Thanks also for your kind words on your not knowing I’m a writer based on these comments. I believe people are what they do, and I’m not trying to impress anyone with stream of conscious responses to blogs and whatnot. In general I write because it’s like a pacifier and calms me down, and I love the fact time passes so fast when I’m writing.
oh, sorry, just realized i misspelled your name, stephen
The issue you guys are discussing comes up in “The War Of Art,” which I’m sure you’re aware is on Ryan’s list of “Books to base your life around,” and it definitely deserves it’s place there.
“Self-doubt can be an ally. This is because it serves as an indicator of aspiration. It reflects love, love of something we dream of doing, and desire, desire to do it. If you find yourself asking yourself (and your friends), “Am I really a writer? Am I really an artists?” chances are you are.

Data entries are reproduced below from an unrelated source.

Relaxed crystal structures

CoAgSnGe2 (I4/mmm), relaxed in r2SCAN:
{"group": "I4/mmm", "cell": {"a": 4.018, "c": 22.441}, "sites": [["Co", "4e", 0, 0, 0.1059], ["Ag", "4e", 0, 0, 0.347], ["Sn", "4e", 0, 0, 0.2173], ["Ge", "8g", 0, 0.5, 0.0557]]}

CoAgSnGe2 (P-421m), relaxed in r2SCAN:
{"group": "P-42_1m", "cell": {"a": 5.788, "c": 10.41}, "sites": [["Co", "4d", 0, 0, 0.119], ["Ge", "4e", 0.1542, 0.6542, -0.0078], ["Ge", "4e", 0.2706, 0.7706, 0.238], ["Sn", "4e", 0.284, 0.784, 0.7143], ["Ag", "2b", 0, 0, 0.5], ["Ag", "2c", 0, 0.5, 0.5376]]}

CoAgSnGe2 (P2/c), relaxed in r2SCAN:
{"group": "P2/c", "cell": {"a": 5.659, "b": 43.968, "c": 5.651, "beta": 90.39}, "sites": [["Ge", "4g", 0.2501, -0.0001, 0.5018], ["Co", "2e", 0, 0.0324, 0.25], ["Co", "2f", 0.5, -0.0324, 0.25], ["Ge", "4g", 0.6582, 0.061, 0.4084], ["Ge", "4g", 0.8423, 0.0608, 0.9077], ["Co", "2e", 0, 0.0897, 0.25], ["Co", "2f", 0.5, -0.0896, 0.25], ["Ge", "4g", 0.25, 0.1217, 0.5017], ["Ge", "4g", 0.7502, 0.1219, 0.4978], ["Co", "2e", 0, -0.1544, 0.25], ["Co", "2f", 0.5, 0.1545, 0.25], ["Ge", "4g", 0.6552, 0.1818, 0.9052], ["Ge", "4g", 0.8432, 0.1832, 0.4068], ["Co", "2e", 0, -0.2114, 0.25], ["Co", "2f", 0.5, 0.2114, 0.25], ["Ge", "4g", 0.7507, 0.2402, 0.0005], ["Sn", "4g", 0.747, 0.2526, 0.503], ["Ag", "2e", 0, 0.3011, 0.25], ["Ag", "2e", 0, -0.3087, 0.25], ["Ag", "2f", 0.5, 0.3087, 0.25], ["Ag", "2f", 0.5, -0.3024, 0.25], ["Sn", "4g", 0.7516, 0.3563, 0.0015], ["Sn", "4g", 0.7485, 0.3847, 0.5014], ["Ag", "2e", 0, 0.4354, 0.25], ["Ag", "2e", 0, -0.4357, 0.25], ["Ag", "2f", 0.5, 0.4357, 0.25], ["Ag", "2f", 0.5, -0.4356, 0.25], ["Sn", "4g", 0.7501, 0.4863, 0.0003]]}

CoAgSnGe2 (P21), relaxed in r2SCAN:
{"group": "P2_1", "cell": {"a": 4.486, "b": 4.461, "c": 80.246, "beta": 89.83}, "sites": [["Co", "2a", 0.8866, 0.1407, 0.008], ["Co", "2a", 0.3849, 0.8597, 0.0215], ["Co", "2a", 0.6126, 0.3618, 0.0375], ["Co", "2a", 0.1048, 0.6405, 0.0513], ["Co", "2a", 0.8788, 0.135, 0.0666], ["Co", "2a", 0.3829, 0.8617, 0.0803], ["Co", "2a", 0.6115, 0.3565, 0.0954], ["Co", "2a", 0.1241, 0.6353, 0.1089], ["Ge", "2a", 0.4049, 0.3397, 0.0096], ["Ge", "2a", 0.9029, 0.6606, 0.0196], ["Ge", "2a", 0.0921, 0.161, 0.0389], ["Ge", "2a", 0.5872, 0.8387, 0.0491], ["Ge", "2a", 0.3956, 0.3393, 0.0687], ["Ge", "2a", 0.9029, 0.6612, 0.0792], ["Ge", "2a", 0.0885, 0.1469, 0.0998], ["Ge", "2a", 0.6049, 0.8499, 0.1095], ["Ge", "2a", 0.4522, 0.3509, 0.1275], ["Ge", "2a", 0.9394, 0.6184, 0.1373], ["Sn", "2a", 0.0271, 0.1104, 0.1565], ["Ge", "2a", 0.5229, 0.0965, 0.1752], ["Sn", "2a", 0.5148, 0.596, 0.1939], ["Ge", "2a", 0.0136, 0.599, 0.2124], ["Sn", "2a", 0.0144, 0.0988, 0.231], ["Ge", "2a", 0.5133, 0.0986, 0.2495], ["Sn", "2a", 0.5123, 0.5985, 0.2682], ["Ge", "2a", 0.0113, 0.5985, 0.2867], ["Sn", "2a", 0.0104, 0.0985, 0.3053], ["Ge", "2a", 0.5094, 0.0985, 0.3238], ["Sn", "2a", 0.5085, 0.5984, 0.3425], ["Ge", "2a", 0.0076, 0.5985, 0.361], ["Sn", "2a", 0.0064, 0.0985, 0.3797], ["Sn", "2a", 0.5053, 0.0983, 0.4015], ["Ag", "2a", 0.0042, 0.0983, 0.4241], ["Ag", "2a", 0.504, 0.5983, 0.4226], ["Ag", "2a", 0.5031, 0.0982, 0.4454], ["Ag", "2a", 0.0027, 0.5983, 0.4457], ["Ag", "2a", 0.002, 0.0983, 0.4671], ["Ag", "2a", 0.5015, 0.5982, 0.4674], ["Ag", "2a", 0.5008, 0.0982, 0.489], ["Ag", "2a", 0.0004, 0.5983, 0.4892]]}

CoAgSnGe2 (P1), relaxed in r2SCAN:
{"group": "P1", "cell": {"a": 6.122, "b": 6.054, "c": 43.68, "alpha": 86.26, "beta": 88.7, "gamma": 89.6}, "sites": [["Co", "1a", 0.125, 0.197, 0], ["Co", "1a", 0.6239, 0.1977, 0.0002], ["Co", "1a", 0.3735, 0.8107, -0.0016], ["Co", "1a", 0.8735, 0.81, -0.0018], ["Co", "1a", 0.3645, 0.668, 0.0626], ["Co", "1a", 0.8644, 0.668, 0.0626], ["Co", "1a", 0.1131, 0.2766, 0.0637], ["Co", "1a", 0.6138, 0.2766, 0.0637], ["Co", "1a", 0.1035, 0.1382, 0.1269], ["Co", "1a", 0.6038, 0.1379, 0.1272], ["Co", "1a", 0.3531, 0.7453, 0.1259], ["Co", "1a", 0.855, 0.7456, 0.1264], ["Co", "1a", 0.343, 0.6036, 0.1904], ["Co", "1a", 0.8514, 0.6107, 0.1912], ["Co", "1a", 0.0956, 0.2163, 0.191], ["Co", "1a", 0.5842, 0.2143, 0.1913], ["Ge", "1a", 0.1298, 0.9639, 0.9601], ["Ge", "1a", 0.6278, 0.9659, 0.9603], ["Ge", "1a", 0.3777, 0.4454, 0.9741], ["Ge", "1a", 0.8776, 0.4435, 0.9741], ["Ge", "1a", 0.1207, 0.5565, 0.0236], ["Ge", "1a", 0.6206, 0.5566, 0.0237], ["Ge", "1a", 0.3684, 0.0487, 0.0388], ["Ge", "1a", 0.8684, 0.0485, 0.0387], ["Ge", "1a", 0.1095, 0.8955, 0.0876], ["Ge", "1a", 0.6097, 0.8953, 0.0877], ["Ge", "1a", 0.3572, 0.3891, 0.102], ["Ge", "1a", 0.8568, 0.3889, 0.102], ["Ge", "1a", 0.1019, 0.4944, 0.1515], ["Ge", "1a", 0.601, 0.4975, 0.1517], ["Ge", "1a", 0.3428, -0.0145, 0.1654], ["Ge", "1a", 0.8513, -0.01, 0.1656], ["Ge", "1a", 0.1005, 0.8401, 0.2178], ["Ge", "1a", 0.5894, 0.8397, 0.2126], ["Ge", "1a", 0.3245, 0.3258, 0.2312], ["Ge", "1a", 0.8329, 0.316, 0.2277], ["Sn", "1a", 0.1496, 0.8746, 0.2799], ["Sn", "1a", 0.8219, 0.2155, 0.2869], ["Ge", "1a", 0.4784, 0.016, 0.3138], ["Ge", "1a", 0.9946, 0.5353, 0.3162], ["Sn", "1a", 0.7154, 0.7466, 0.3511], ["Sn", "1a", 0.2433, 0.265, 0.3507], ["Ge", "1a", 0.9722, 0.9931, 0.384], ["Ge", "1a", 0.4749, 0.4858, 0.3885], ["Sn", "1a", 0.211, 0.7276, 0.4212], ["Sn", "1a", 0.725, 0.2174, 0.422], ["Ge", "1a", 0.4618, 0.9546, 0.4567], ["Ge", "1a", 0.9632, 0.4572, 0.4571], ["Sn", "1a", 0.7042, 0.6876, 0.4924], ["Sn", "1a", 0.2093, 0.1905, 0.4923], ["Ge", "1a", 0.9509, 0.9233, 0.5273], ["Ge", "1a", 0.4513, 0.4217, 0.528], ["Sn", "1a", 0.1943, 0.6567, 0.563], ["Sn", "1a", 0.6966, 0.1549, 0.5632], ["Ge", "1a", 0.4396, 0.8886, 0.5984], ["Ge", "1a", 0.9401, 0.3898, 0.5985], ["Sn", "1a", 0.6838, 0.6221, 0.634], ["Sn", "1a", 0.1846, 0.1229, 0.6339], ["Ge", "1a", 0.9281, 0.8571, 0.6692], ["Ge", "1a", 0.4291, 0.3547, 0.6694], ["Sn", "1a", 0.1734, 0.5901, 0.7046], ["Sn", "1a", 0.6727, 0.0883, 0.7053], ["Sn", "1a", 0.4163, 0.8163, 0.7467], ["Sn", "1a", 0.9159, 0.3237, 0.7464], ["Ag", "1a", 0.1606, 0.5438, 0.7915], ["Ag", "1a", 0.6584, 0.5476, 0.7887], ["Ag", "1a", 0.1607, 0.0533, 0.7878], ["Ag", "1a", 0.6576, 0.0543, 0.7906], ["Ag", "1a", 0.4031, 0.7824, 0.8328], ["Ag", "1a", 0.9021, 0.782, 0.8329], ["Ag", "1a", 0.4027, 0.2759, 0.8349], ["Ag", "1a", 0.9016, 0.276, 0.8343], ["Ag", "1a", 0.1451, 0.518, 0.8764], ["Ag", "1a", 0.646, 0.5179, 0.8764], ["Ag", "1a", 0.1452, 0.9997, 0.8773], ["Ag", "1a", 0.6462, 0.9994, 0.8774], ["Ag", "1a", 0.3867, 0.7228, 0.923], ["Ag", "1a", 0.8861, 0.7239, 0.9235], ["Ag", "1a", 0.3901, 0.2463, 0.9187], ["Ag", "1a", 0.8906, 0.2471, 0.9186]]}

CoAgSnGe2 (P3121), relaxed in r2SCAN:
{"group": "P3_121", "cell": {"a": 6.245, "c": 7.871}, "sites": [["Co", "3b", 0.3424, 0, "5/6"], ["Ag", "3a", 0.0995, 0, "1/3"], ["Sn", "3a", 0.6139, 0, "1/3"], ["Ge", "6c", 0.7624, 0.5223, 0.2498]]}

CoAgSnGe2 (Pmmn), relaxed in r2SCAN:
{"group": "Pmmn", "origin": 2, "cell": {"a": 4.035, "b": 4.063, "c": 42.892}, "sites": [["Co", "2a", 0.25, 0.25, 0.0319], ["Co", "2a", 0.25, 0.25, 0.1597], ["Co", "2a", 0.25, 0.25, 0.7766], ["Co", "2a", 0.25, 0.25, 0.9042], ["Ag", "2a", 0.25, 0.25, 0.3756], ["Ag", "2a", 0.25, 0.25, 0.624], ["Ag", "2b", 0.25, 0.75, 0.4248], ["Ag", "2b", 0.25, 0.75, 0.6729], ["Sn", "2b", 0.25, 0.75, 0.3215], ["Sn", "2b", 0.25, 0.75, 0.4897], ["Sn", "2b", 0.25, 0.75, 0.5694], ["Sn", "2b", 0.25, 0.75, 0.7375], ["Ge", "2b", 0.25, 0.75, 0], ["Ge", "2b", 0.25, 0.75, 0.0637], ["Ge", "2b", 0.25, 0.75, 0.1274], ["Ge", "2b", 0.25, 0.75, 0.1906], ["Ge", "2b", 0.25, 0.75, 0.2536], ["Ge", "2b", 0.25, 0.75, 0.8084], ["Ge", "2b", 0.25, 0.75, 0.8724], ["Ge", "2b", 0.25, 0.75, 0.9362]]}

CoAgSnGe2 (Pmmn), relaxed in r2SCAN:
{"group": "Pmmn", "origin": 2, "cell": {"a": 4.033, "b": 4.052, "c": 43.466}, "sites": [["Co", "2a", 0.25, 0.25, 0.0314], ["Co", "2a", 0.25, 0.25, 0.1576], ["Co", "2a", 0.25, 0.25, 0.7794], ["Co", "2a", 0.25, 0.25, 0.9055], ["Ag", "2b", 0.25, 0.75, 0.3776], ["Ag", "2b", 0.25, 0.75, 0.6221], ["Ag", "2a", 0.25, 0.25, 0.4257], ["Ag", "2a", 0.25, 0.25, 0.6696], ["Sn", "2a", 0.25, 0.25, 0.3205], ["Sn", "2a", 0.25, 0.25, 0.4895], ["Sn", "2a", 0.25, 0.25, 0.5672], ["Sn", "2b", 0.25, 0.75, 0.7382], ["Ge", "2b", 0.25, 0.75, 0], ["Ge", "2b", 0.25, 0.75, 0.0628], ["Ge", "2b", 0.25, 0.75, 0.1257], ["Ge", "2b", 0.25, 0.75, 0.1882], ["Ge", "2b", 0.25, 0.75, 0.249], ["Ge", "2b", 0.25, 0.75, 0.8103], ["Ge", "2b", 0.25, 0.75, 0.8738], ["Ge", "2b", 0.25, 0.75, 0.9369]]}

CoAgSnGe2 (Pmmn), no spin, relaxed in r2SCAN:
{"group": "Pmmn", "origin": 2, "cell": {"a": 4.034, "b": 4.057, "c": 86.045}, "sites": [["Co", "2a", 0.25, 0.25, 0.0159], ["Co", "2a", 0.25, 0.25, 0.9523], ["Co", "2a", 0.25, 0.25, 0.0794], ["Co", "2a", 0.25, 0.25, 0.8888], ["Co", "2a", 0.25, 0.25, 0.143], ["Co", "2a", 0.25, 0.25, 0.8252], ["Co", "2a", 0.25, 0.25, 0.2068], ["Co", "2a", 0.25, 0.25, 0.7615], ["Ge", "2b", 0.25, 0.75, 0], ["Ge", "2b", 0.25, 0.75, 0.0317], ["Ge", "2b", 0.25, 0.75, 0.9682], ["Ge", "2b", 0.25, 0.75, 0.0636], ["Ge", "2b", 0.25, 0.75, 0.9365], ["Ge", "2b", 0.25, 0.75, 0.0953], ["Ge", "2b", 0.25, 0.75, 0.9046], ["Ge", "2b", 0.25, 0.75, 0.1271], ["Ge", "2b", 0.25, 0.75, 0.8729], ["Ge", "2b", 0.25, 0.75, 0.1588], ["Ge", "2b", 0.25, 0.75, 0.8411], ["Ge", "2b", 0.25, 0.75, 0.1906], ["Ge", "2b", 0.25, 0.75, 0.8092], ["Ge", "2b", 0.25, 0.75, 0.2222], ["Ge", "2b", 0.25, 0.75, 0.7774], ["Ge", "2b", 0.25, 0.75, 0.2536], ["Sn", "2b", 0.25, 0.75, 0.7421], ["Sn", "2b", 0.25, 0.75, 0.2872], ["Sn", "2b", 0.25, 0.75, 0.6583], ["Sn", "2b", 0.25, 0.75, 0.3713], ["Sn", "2b", 0.25, 0.75, 0.6183], ["Sn", "2b", 0.25, 0.75, 0.4101], ["Sn", "2b", 0.25, 0.75, 0.5342], ["Sn", "2b", 0.25, 0.75, 0.4948], ["Ag", "2b", 0.25, 0.75, 0.7099], ["Ag", "2a", 0.25, 0.25, 0.3144], ["Ag", "2a", 0.25, 0.25, 0.6855], ["Ag", "2b", 0.25, 0.75, 0.3389], ["Ag", "2b", 0.25, 0.75, 0.5861], ["Ag", "2a", 0.25, 0.25, 0.4382], ["Ag", "2a", 0.25, 0.25, 0.5619], ["Ag", "2b", 0.25, 0.75, 0.4626]]}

The counterfeit innovator is wildly self-confident. The real one is scared to death”
(I owe Ryan’s reading list for introducing the book to me, and his note-taking method for being able to find the passage quickly. Thanks)
[My apologies if this comes up a 2nd time, I tried to post once already it and it didn’t show up after I refreshed the page.]
The issue you guys are discussing comes up in “The War Of Art,” which I’m sure you’re aware is on Ryan’s list of “Books to base your life around,” and it definitely deserves it’s place there.
“Self-doubt can be an ally. This is because it serves as an indicator of aspiration. It reflects love, love of something we dream of doing, and desire, desire to do it. If you find yourself asking yourself (and your friends), “Am I really a writer? Am I really an artists?” chances are you are.
The counterfeit innovator is wildly self-confident. The real one is scared to death”
(I owe Ryan’s reading list for introducing the book to me, and his note-taking method for being able to find the passage quickly. Thanks)
Brian, that’s a really cool quote.
It reminds me of:
“The trouble with the world is that the stupid are cocksure and the intelligent are full of doubt”
-Bertrand Russell
P.S. Where is Ryan’s “books to base your life around” list?
Just re-read this entry and I think there is another perspective to take on what Ryan’s saying. I think the same idea can be applied to our states of mind. I have a tendency when I’m feeling great to think: “Great, I’ve made it, the changes I’ve made are paying off.” Sometimes this is true, most of the time it’s not. All it takes is a little push and my good mood can crumble, some underlying insecurity comes to surface.
So I think what Ryan is said is that when self-confidence comes your way keep level headed about who you are and your insecurities and when insecurities surface examine yourself and remove them. One is an opportunity for humility and the other for improvement.